An Overview of Palladium Bullion
Palladium has become increasingly popular among both bullion and collectible coin enthusiasts in recent years. Many are probably less familiar with Palladium than other more common precious metals like Silver or Gold. Give this overview a glance to learn the basics of acquiring palladium for your collection!
One of the great things about the current precious metals market is the number of precious metals that are widely available. Gold, silver, platinum and palladium can be found quite readily. Here, we’ll take a closer look at palladium itself as well as some types of palladium coins and bullion.
What is Palladium?
Palladium is one of the Platinum Group Metals, or PGMs. You’re likely already familiar with some other members of this group such as platinum and rhodium.

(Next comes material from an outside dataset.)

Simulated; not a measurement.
{"formula": "Li3BO3", "space_group": "P2_1/c", "property": "the electronic and static permittivities, Born charges and optical vibrations at Γ", "method": {"name": "the dielectric response, starting from the crystal as relaxed in RPBE", "program": "our DFT code", "run_in": "RPBE", "as_run": ["Our DFT code calculated the response to a field and the vibrations at Γ by perturbation theory in RPBE, for the relaxed crystal."], "by_quantity": ["birefringence: RPBE, of the electrons alone, at long wavelengths; in size", "refractive index: RPBE, of the electrons alone, at long wavelengths"], "in_general": "Perturbation theory gives the electronic permittivity and, except in most magnets, the Born charges. Where it can't take the ground state's functional, another stands in. Harmonic vibrations give the ions' part. Against measurements, r²SCAN's electronic permittivity was typically 5% off (HSE06's 2%), at worst 31% high or 66% low, and the top frequency 3%. Across 120 crystals, r²SCAN's static permittivity was typically 4% off below 20, and 21% above. Our DFT code gives the electrons' response and force constants. A repeat uses VASP. Our own scripts take slopes where runs give only forces or Berry phases, impose symmetry and sum rules, find the modes, and apply Gonze and Lee's formulas."}, "notes": ["Our DFT code calculated the response to a field and the vibrations at Γ by perturbation theory in RPBE, for the relaxed crystal."], "structure": {"cell": {"a": 3.375, "b": 9.315, "c": 8.5, "beta": 101.88}, "sites": [["Li", "4e", 0.0099, 0.2295, 0.4811], ["Li", "4e", 0.2254, 0.0222, 0.8867], ["Li", "4e", 0.4056, 0.5739, 0.8665], ["B", "4e", 0.3007, 0.1862, 0.2445], ["O", "4e", 0.1459, 0.1733, 0.7191], ["O", "4e", 0.2676, 0.0936, 0.1125], ["O", "4e", 0.4672, 0.1379, 0.399]], "relaxed_in": "RPBE", "starting_structure": "a measured one from the Crystallography Open Database"}, "values": {"electronic_permittivity": 2.58, "static_permittivity": 7.8, "refractive_index": 1.606, "birefringence": 0.083, "lowest_optical_vibration_at_Γ_in_cm⁻¹": 118, "highest_vibration_at_Γ_without_the_longitudinal_shift_in_cm⁻¹": 1313, "highest_vibration_at_Γ_with_the_longitudinal_shift_in_cm⁻¹": 1329}, "notes_on_the_results": {"notes": ["Electronic permittivity ε∞, with the ions held: 2.60 along b, and from 2.44 to 2.70 in the plane of a and c, with a mean of 2.58. Well below the gap and above the vibrations, the mean gives a refractive index of 1.606, and the birefringence is 0.083.", "Born charges in e, as means over directions, with their range over an element's sites: Li +1.00 to +1.07, B +1.81, O −1.64 to −1.62.", "Static permittivity, with the ions free and the cell held: 7.03 along b, and from 6.09 to 10.4 in the plane of a and c, with a mean of 7.83. Of the 5.25 that the ions add to the mean, 0.68 comes from the vibration at 419 cm⁻¹ (kinetic energy 85% Li and 15% O), 0.60 from that at 348 cm⁻¹ (82% Li and 15% O) and 0.57 from that at 183 cm⁻¹ (64% O and 36% Li). The lowest vibration that adds 0.1 or more is at 173 cm⁻¹ (69% O and 31% Li), and adds 0.38. The polar vibrations' mean frequency, weighted by what each adds and taken over inverse squares, is 284 cm⁻¹. That leaves out those under 173 cm⁻¹, which together add only 0.09.", "Optical vibrations at Γ, without the longitudinal shift, run from 118 to 1313 cm⁻¹, and number 81. The lowest one's kinetic energy is 67% O and 30% Li, and the highest one's 71% B and 28% O. With the field that a long polar wave brings, the highest frequency in any direction is 1329 cm⁻¹."]}, "run_times": {"this_calculation": ["Our DFT code, RPBE DFPT Γ-point phonons, permittivity and Born charges with their ground state (28 atoms, 48 k-points, 48-point k-mesh for the density and further k-points of its own for the field's response): 65 s on 16 vCPUs (Intel Xeon)."]}}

Palladium coins have become much more popular in recent years, but this is likely the result of some new palladium bullion coins coming to the market.
It shares numerous qualities with other members of the group. When in the form of bullion or a coin, it has an appealing color that is a bit of a mix between silver and white. Most palladium is used for industrial purposes, such as in catalytic converters, but this precious metal can also be found in some glucose test strips.

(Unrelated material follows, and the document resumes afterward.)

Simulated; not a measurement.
{"formula": "RbNdTe2", "space_group": "R-3m", "property": "Bader charges", "method": {"name": "r²SCAN+rVV10, with Bader's analysis of the density", "program": "our DFT code", "known_error": "In our tests on ten compounds of lanthanides with 4f in the core, our DFT code's charge on the lanthanide was 0.03 to 0.08 e higher than VASP's, and no other element's differed by more."}, "notes": ["A Bader charge is not an oxidation state: in a salt it's usually smaller, and in an alloy it also counts how the atoms share the space.", "Our own script averages the atoms' charges, and gives any maximum of the density on a bond between two like atoms of a non-metal or metalloid to those atoms.", "The values leave out spin–orbit coupling.", "The remaining notes are on the crystal's structure and ground state.", "Nd is calculated as trivalent, with its 4f electrons held in the core, so their moment and levels are left out. Its PAW file is pslibrary's, regenerated with an added f projector that was set by agreement with VASP.", "The gap in r²SCAN+rVV10 is typically 20 to 30% too narrow, by our tests.", "With spin–orbit coupling a gap in r²SCAN+rVV10 is usually too narrow, so it needn't be nearer the real one than the gap without.", "The ground state's values with spin–orbit coupling are our DFT code's without it, plus the changes that VASP finds in r²SCAN, since our DFT code can't add it with our PAW files that hold 4f electrons in the core."], "caution": "The crystal's structure or ground state is in some doubt; see the notes after the results.", "values": {"mean_charges_e": {"Rb": 0.78, "Nd": 1.79, "Te": -1.28}, "mean_basin_volumes_Å3": {"Rb": 29.8, "Nd": 21.7, "Te": 52.0}}, "structure": {"cell": {"a": 4.608, "c": 25.35}, "sites": [["Rb", "3a", 0, 0, 0], ["Nd", "3b", 0, 0, 0.5], ["Te", "6c", 0, 0, 0.2361]], "relaxed_in": "r²SCAN+rVV10", "starting_structure": "a measured one from the Crystallography Open Database"}, "ground_state": {"method": "r²SCAN+rVV10", "program": "our DFT code", "energy_above_hull_meV_per_atom": 0, "magnetic_order_without_4f_moments": "none"}, "notes_on_the_results": {"notes": ["The remaining notes are on the crystal's structure and ground state.", "The ground state's band edges weren't searched for again with spin–orbit coupling, so its gap with that may be too wide."]}, "run_times": {"this_property": ["Our DFT code, r²SCAN+rVV10 single point with Bader charges (4 atoms, 256 k-points): 11 s on 4 vCPUs (AMD EPYC)."]}}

Compared to other types of bullion, palladium bullion is relatively scarce. There are palladium coins that are struck by sovereign Mints, and a few palladium products from private Mints. Credit Suisse bars are among the most readily available palladium bullion products from a private Mint.
Like platinum, palladium is also refined to a very high level of purity. Palladium coins and bullion bars are typically made of .9995 fine palladium.
Recent Palladium Coin Issues
The U.S. Mint recently began offering some palladium coins, most notably a Palladium American Eagle. There was the American Eagle 2018 one ounce proof palladium coin and the American Eagle 2019 one ounce reverse proof palladium coin. Palladium proof coins are still relatively scarce compared to gold or silver coins. Even the American Palladium Eagle coins had very low mintage limits set. These coins sold very quickly at the U.S. Mint and many collectors are still trying to acquire one for themselves.
The process of buying palladium is generally the same as buying other precious metals. Start by finding a reputable bullion dealer and then find some products that fit your goals and preferences. If you are planning to spend a large sum on palladium bullion, then pay extra attention to quantity discounts and payment methods. You’re likely to get the best deal by buying a single product in quantity and paying with that bullion dealer’s preferred payment method.